Backblaze is criticized for buying disk drives the way you and I do. They take advantage of pricing oddities and often purchase USB hard drives and remove the cases.

This does subject drives to extra handling. But since most BB drives appear to be bought this way, they all get the same handling, which should only affect the more delicate drives.

Enclosures and drive age
Backblaze's enclosures are also criticized because they put 45 drives in 4U box, with improved mountings over three generations. They say:

. . . we can see that the drives in use the longest suffer the highest failure rates. One likely reason is simple: these older drives are in revision 1.0 of their storage enclosures, which suffer from significant vibration issues that merited a redesign.

But here's a graph of AFR and age, by manufacturer, of BB's data (leaving out the Seagate drive with the 120% AFR to keep the graph readable). I'm not seeing the effect TweakTown is.



Vibration is an issue with drives, especially when seek rhythms synchronize, creating harmonics. However, with large block writes as the main BB workload the huge majority of seeks will be track-to-track with very low mechanical impact.

BB acknowledges that their workload is unique and not suited for every drive, whose results they leave out of the report. But wouldn't you like to know if one vendor is extra sensitive to vibration?

TweakTown further states:

Backblaze claims that drive temperature doesn't affect drive life. That is counter to the observations of many others, including drive manufacturers.

In fact, the large scale Google/CMU (links below) studies of drives found that Backblaze is correct: temperatures have to be much higher than spec before drive life is hurt.

I attribute this to accelerated life testing: operation at high temperature. Engineers aren't stupid: drives are designed to work at higher than spec temperatures to give marketing the numbers they want.

Later, TweakTown asserts:

Backblaze procures the cheapest possible HDD on the market at all times, regardless of its workload rating, and then subjects them to a harsh environment that is virtually guaranteed to destroy the drive. This leads to higher failure rates than observed in the wild.

The aggregate AFRs BB reported are in the ballpark of the other large scale studies. And the Google and Carnegie-Mellon studies found almost no AFR difference between "enterprise" and "consumer" drives in 24/7 server use. At best, BB can be accused of running accelerated life testing and finding that some drives do better than others.

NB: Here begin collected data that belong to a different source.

DFT results

At the DFT-r2SCAN level, Ag2HgAuF8 in P-1 shows a magnetic moment per atom of 0.08 Bohr magnetons per atom. At the r2SCAN+U level, Na2PbNpCl8 in P2/m shows a magnetic moment per atom of 0.25 Bohr magnetons per atom. According to DFT-r2SCAN, monoclinic Co6IrNi3 in P21/m has a magnetic moment per atom of 1.41 Bohr magnetons per atom. According to r2SCAN+rVV10, monoclinic Ni2Te3Ti in P21/m has a magnetic moment per atom of 0.00 Bohr magnetons per atom. At the r2SCAN+U level, monoclinic MnNa2O8SrV2 in P21/c shows a magnetic moment per atom of 0.36 Bohr magnetons per atom. According to DFT-r2SCAN, Zr2Co2Al in Cmmm has a magnetic moment per atom of 0.00 Bohr magnetons per atom. At the DFT-r2SCAN level, cubic GeSnV6 in Pm-3 shows a magnetic moment per atom of 0.11 Bohr magnetons per atom. At the DFT-r2SCAN level, monoclinic IrLiO6Sr3 in C2/c shows a magnetic moment per atom of 0.00 Bohr magnetons per atom. According to r2SCAN+rVV10, orthorhombic Ba2CeGaS5 in Cmc21 has a magnetic moment per atom of 0.00 Bohr magnetons per atom. According to r2SCAN+U, NaCo2As3O10 in P-1 has a magnetic moment per atom of 0.00 Bohr magnetons per atom. At the DFT-r2SCAN level, monoclinic CaCuO2 in C2/m shows a magnetic moment per atom of 0.00 Bohr magnetons per atom. At the DFT-r2SCAN level, monoclinic C3Cr2Ge3Nb4 in C2/c shows a magnetic moment per atom of 0.00 Bohr magnetons per atom. At the DFT-r2SCAN level, orthorhombic Ba2N3Ru in Cmce shows a magnetic moment per atom of 0.12 Bohr magnetons per atom. According to DFT-r2SCAN, cubic Al3Fe2Si in Fd-3m has a magnetic moment per atom of 0.00 Bohr magnetons per atom. At the DFT-r2SCAN level, orthorhombic Rh2SiV in Cmcm shows a magnetic moment per atom of 0.00 Bohr magnetons per atom. According to r2SCAN+U+rVV10, monoclinic C4H12N2O10P2V2 in P21/c has a magnetic moment per atom of 0.00 Bohr magnetons per atom.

DFT results

* FePTe3 (C2/m), sheet, 2 layers: GGA-PBEsol (remark: doubtful: the average over energy may be far from the value at the Fermi level itself, and can even change the other way) density of states within about 0.2 eV of the Fermi energy 0.501 states/eV per atom
* WC-type NbN (P-6m2), (11-20) surface, 13.3 Å film: AM05 (remark: doubtful: it includes the strain energy of another functional's geometry) surface energy γ 3.06 J/m^2
* InAlNSb (P3m1), (11-20) surface, 3.9 Å film: GGA-PBEsol surface energy γ 0.25 J/m^2
* GaTlGe2Te2 (#160): DFT-LDA C44 14.00 GPa, Hill-averaged Poisson ratio 0.246
* TiHfMg4O8 (#12), neutral H interstitial (H_i), calculated in a cell of 28 atoms: HSE (remark: doubtful) calculated largest E_g near the Fermi energy 3.746 eV, net spin magnetisation per cell 0.000 Bohr magnetons, maximum spin magnetic moment on a single atom 0.450 Bohr magnetons
* Al4Cu, slab model of the (001) surface, approx. thickness: 12 Å, orientation: {311} (parent cubic basis), substitution: Mg for outermost Al: GGA-PBE mean nearest-neighbour distance 2.654 Å, distance between the outermost atomic planes 10.87 Å, substituent–host NN distance in the slab 2.820 Å
* silicon dioxide(010) slab (#33), 14.1 Å thick layer: GGA-PBEsol surface energy γ 2.02 J/m^2 [experimental value: SiO2 (phase not stated): mean surface energy = 0.287 J/m²]
* Ba2ZrTiO6 (P4mm), N substituting for O (next to 1 Ti), 1 in 24: SevenNet-l3i5 (machine-learned potential) substitutional energy 5.03 eV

orthorhombic Ge3Si3N8 in Imm2, +1% (001) biaxial strain by GGA-PBE → largest Ge–ligand distance in the first coordination shell 2.010 Å, strain component in the direction normal to (001) -0.760 %
monoclinic Ga3PAs2 in Cm, +1.2% uniaxial strain parallel to [001] by PBE+D3(BJ) → directional harmonic mean hole mass ⟨1/m_h*⟩⁻¹ 0.132 m_0, E(ε) − E(0) 0.952 meV per atom, uniaxial stress σ (positive in tension) 1.162 GPa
Computed values

Calculations on the neutral V_{Ba} defect (site 3 of 3) in monoclinic LaBa3S4 (space group P2/c) (32-atom cell) with r²SCAN+SOC yield a DOS within ~0.4 eV of E_F of 0.242 states/eV per atom.

Calculations on trigonal HgGeTe (space group P3m1) with r2SCAN meta-GGA yield a DOS within ~0.4 eV of E_F of 0.231 states/eV per atom.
Calculations on an O atom (bonded to 1 In and 3 Zn; 3.82 Å from the defect) at interstitial H (charge -1; as H on metal; nearest metals Ga at 1.8 Å, Zn at 1.8 Å, Zn at 2.0 Å, Ga at 2.7 Å and In at 3.5 Å) in non-crystalline InGaZnO₄ formed by cooling at 270 kelvin per picosecond with LAK on r2SCAN geometries (remark: such values missed their lab check; a learned potential made the glass; usually not the lowest form at this charge) yield a C_Q (e²qQ/h) of ¹⁷O of -4.55 MHz.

First-principles data

Calculations on monoclinic Al2CoLa8 (C2/m) with r2SCAN (remark: metallic, and in good metals electrons carry most of the heat) yield a bulk over shear modulus of 2.17, a longitudinal sound speed of 3.24 km/s, a transverse sound speed of 1.73 km/s, a mean sound speed of 1.93 km/s, a Debye temperature of 185 K and a minimum lattice thermal conductivity of 0.39 W/(m K).
With r²SCAN+U+rVV10, we obtain for triclinic FeMn5MgO12 (P1) a bulk over shear modulus of 1.67, a longitudinal sound speed of 5.97 km/s, a transverse sound speed of 3.45 km/s, a mean sound speed of 3.83 km/s, a Debye temperature of 518 K and a minimum lattice thermal conductivity of 1.5 W/(m K).
Calculations on monoclinic MoLaBO6 (P21) with r2SCAN yield a bulk over shear modulus of 2.70, a longitudinal sound speed of 5.54 km/s, a transverse sound speed of 2.76 km/s, a mean sound speed of 3.09 km/s, a Debye temperature of 393 K and a minimum lattice thermal conductivity of 1.1 W/(m K).
With r2SCAN, we obtain for orthorhombic GaRu2YC (Cmcm) (remark: metallic, and in good metals electrons carry most of the heat) a bulk over shear modulus of 3.01, a longitudinal sound speed of 5.54 km/s, a transverse sound speed of 2.66 km/s, a mean sound speed of 2.99 km/s, a Debye temperature of 356 K and a minimum lattice thermal conductivity of 0.97 W/(m K).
[PBEsol] B20 CoGe, -0.75% biaxial strain in the (111) plane: strain energy per atom = 1.591 meV per atom, average in-plane normal stress (+ tensile, − compressive) = -2.641 GPa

{"compound": "gray arsenic", "system": "+2.4% biaxial strain in the (0001) plane, other dimensions held", "method": "r2SCAN+D3(BJ)", "theoretical band gap [eV]": 0.00, "expt.": "unstrained As (amorphous): band gap 1.18 eV (300 K)"}
{"compound": "hexagonal close-packed elemental ruthenium", "system": "+1.5% uniaxial strain along [11-20], other dimensions held", "method": "DFT-HSE06", "theoretical band gap [eV]": 0.00, "expt.": "unstrained Ru (P63/mmc): band gap 0 eV (a metal, no gap)"}
{"compound": "HfZr3Ti3Mg", "space_group": "P3m1", "method": "DFT-PBEsol", "theoretical band gap [eV]": 0.00}
{"compound": "CsNa2P", "space_group": "Fm-3m", "method": "GW (G0W0 from PBE)", "theoretical band gap [eV]": 1.74}
{"compound": "Ca2MgO3", "space_group": "P-3m1", "method": "DD-PBE0", "theoretical band gap [eV]": 6.66}
{"compound": "Mg4Pt2PdAg", "space_group": "R-3m", "method": "DFT-PBEsol", "theoretical band gap [eV]": 0.00}
{"compound": "C10H10Cl2CdN6O2", "space_group": "P-1", "system": "at 1 GPa", "method": "HSE06+D3(BJ)", "theoretical band gap [eV]": 3.74}
{"compound": "Ta5W2", "space_group": "C2/m", "method": "SG4", "theoretical band gap [eV]": 0.00}
{"compound": "FeSbTe", "space_group": "P2_1/c", "method": "PBEsol+DMFT", "theoretical band gap [eV]": 0.32}
{"compound": "thortveitite-type indium digermanate", "system": "-1.2% biaxial strain in the (100) plane", "method": "DFT-HSE06", "theoretical band gap [eV]": 3.97, "expt.": "unstrained In2Ge2O7 (C2/m): band gap 4.43 eV"}
{"compound": "C14H14N4Se6", "space_group": "P-1", "method": "HSE06+D3(BJ)", "theoretical band gap [eV]": 0.00}
{"compound": "C34H20F4O2", "space_group": "P-1", "method": "r2SCAN+D3(BJ)", "theoretical band gap [eV]": 1.18}
{"compound": "zinc telluride (ZnTe)", "space_group": "P6_422", "system": "-3.6% biaxial strain in the (11-20) plane", "method": "rSCAN", "theoretical band gap [eV]": 0.81, "expt.": "unstrained ZnTe (F-43m): band gap 2.26 eV"}
{"compound": "Mg2PdGaO6", "space_group": "R3", "method": "DFT-r2SCAN", "theoretical band gap [eV]": 0.00}
{"compound": "LaPb2BiO6", "space_group": "R-3", "method": "DFT (LDA)", "theoretical band gap [eV]": 1.53}
{"compound": "C10H12N2", "space_group": "P-1", "method": "r2SCAN+D3(BJ)", "theoretical band gap [eV]": 3.11}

DFT results

## monoclinic (P21/c) ZrO2 with Al on 12.5% of the cation sites and Nb on 12.5% of the cation sites, stress-free, one quasi-random Zr24Al4Nb4O64 cell
PBEsol results
remark: not checked against measurements
energy relative to the polar orthorhombic Pca2_1 phase: -56.0 meV per formula unit

## monoclinic (P21/c) HfO2 with In on 3.12% of the cation sites and Ta on 3.12% of the cation sites, stress-free, one quasi-random Hf30InTaO64 cell
PBEsol results
remark: not checked against measurements
energy relative to the polar orthorhombic Pca2_1 phase: -57.6 meV per formula unit

## Y,Ta co-doped antipolar orthorhombic Pbca Hf0.5Zr0.5O2 with 6.25% Y and 6.25% Ta on the cation sites, no applied stress, one SQS realization with cell contents Hf14Zr14Y2Ta2O64
PBEsol results
remark: not checked against measurements
energy relative to the polar orthorhombic Pca2_1 phase: -13.9 meV per formula unit

## P21/c monoclinic ZrO2 with 6.25% Gd and 6.25% Ga cation-site substitution and 3.12% compensating O-site vacancies, no applied stress, one SQS realization with cell contents Zr28Gd2Ga2O62
HSE06 on r2SCAN+rVV10 geometries results
remark: not checked against measurements
energy relative to the polar orthorhombic Pca2_1 phase: -43.4 meV per formula unit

Simulation summary

We ran PBE0 on Zn2Cd3STe4 (P1) and found that its calculated band gap is 2.30 eV.
We ran vdW-DF3-opt2 on a (001)-cut slab of Mo (≈8-Å-thick layer) and found that its calculated band gap is 0.00 eV.
We ran HSE12s on the scheelite-type LuVO4 (101) surface (thickness t = 13.5 Å) and found that its calculated band gap is 4.82 eV. As measured, bulk LuVO4 (I41/amd) has a band gap of 3.8 eV (single crystal).
We ran HSEsol on a (110)-cut slab of PdCuZnAl (≈11-Å-thick layer) and found that its calculated band gap is 0.00 eV.
When YGaSe2 (#166) is calculated with HSE06, the calculated band gap is 1.13 eV.
We ran LDA on the CaSn2Te3 (100) surface (#71) (thickness t = 11.2 Å) and found that its calculated band gap is 0.34 eV.
When the MgMnF4 (110) surface (#15) (thickness t = 9.2 Å) is calculated with HSE06, the calculated band gap is 5.20 eV.
When the TaRh3 (0001) surface (#194) (thickness t = 19.9 Å) is calculated with HSE06, the calculated band gap is 0.00 eV.
We ran r²SCAN on the SrOsO3 (001) surface (#12) (thickness t = 8.2 Å) and found that its calculated band gap is 0.15 eV.
We ran HSE06 on a (100)-cut slab of BaRhPdSb2 (about 9 Å thick, orientation given in the ordered crystal's axes, with nickel in place of the outermost rhodium) and found that its calculated band gap is 0.00 eV.
When BaScAgS2Se (#63) is calculated with HSE06, the calculated band gap is 1.96 eV.
We ran MS1 on GeGa2Te4 (#82) and found that its calculated band gap is 0.39 eV.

DFT results

## Cd$_3$MgO$_4$ in Pm$\bar{3}$m, #221
PET-OMat-S (machine-learned potential) results
V/N: 12.9 Å^3/atom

TT also asserts that "Random data requires more movement, and thus creates more wear and tear on delicate HDD heads." Heads ride on air bearings over the platter, so it is more accurate to say that the head actuator assembly might sustain more wear, but again, there is no evidence from large scale studies that consumer drives can't handle frequent seeks.

TweakTown concludes with:

The data from Backblaze should not influence a purchasing decision by any consumer, regardless of what type of drive they are purchasing. . . . Even for the winners, the results aren't good; the failure rates are exponentially higher than those observed in the real-world.

Except, of course, that while some of the rates are way higher than have been reported in published studies, most of them aren't. Further, BB is careful to give drive model numbers, and it may very well be that today, for example, Seagate is competitive with high capacity drives.

The Storage Bits take
I understand a test engineer's desire for controlled environments and workloads for testing. But that isn't the real world: some drives are busier; some have higher ambient temps; some come from a bad run; or get banged around in shipment.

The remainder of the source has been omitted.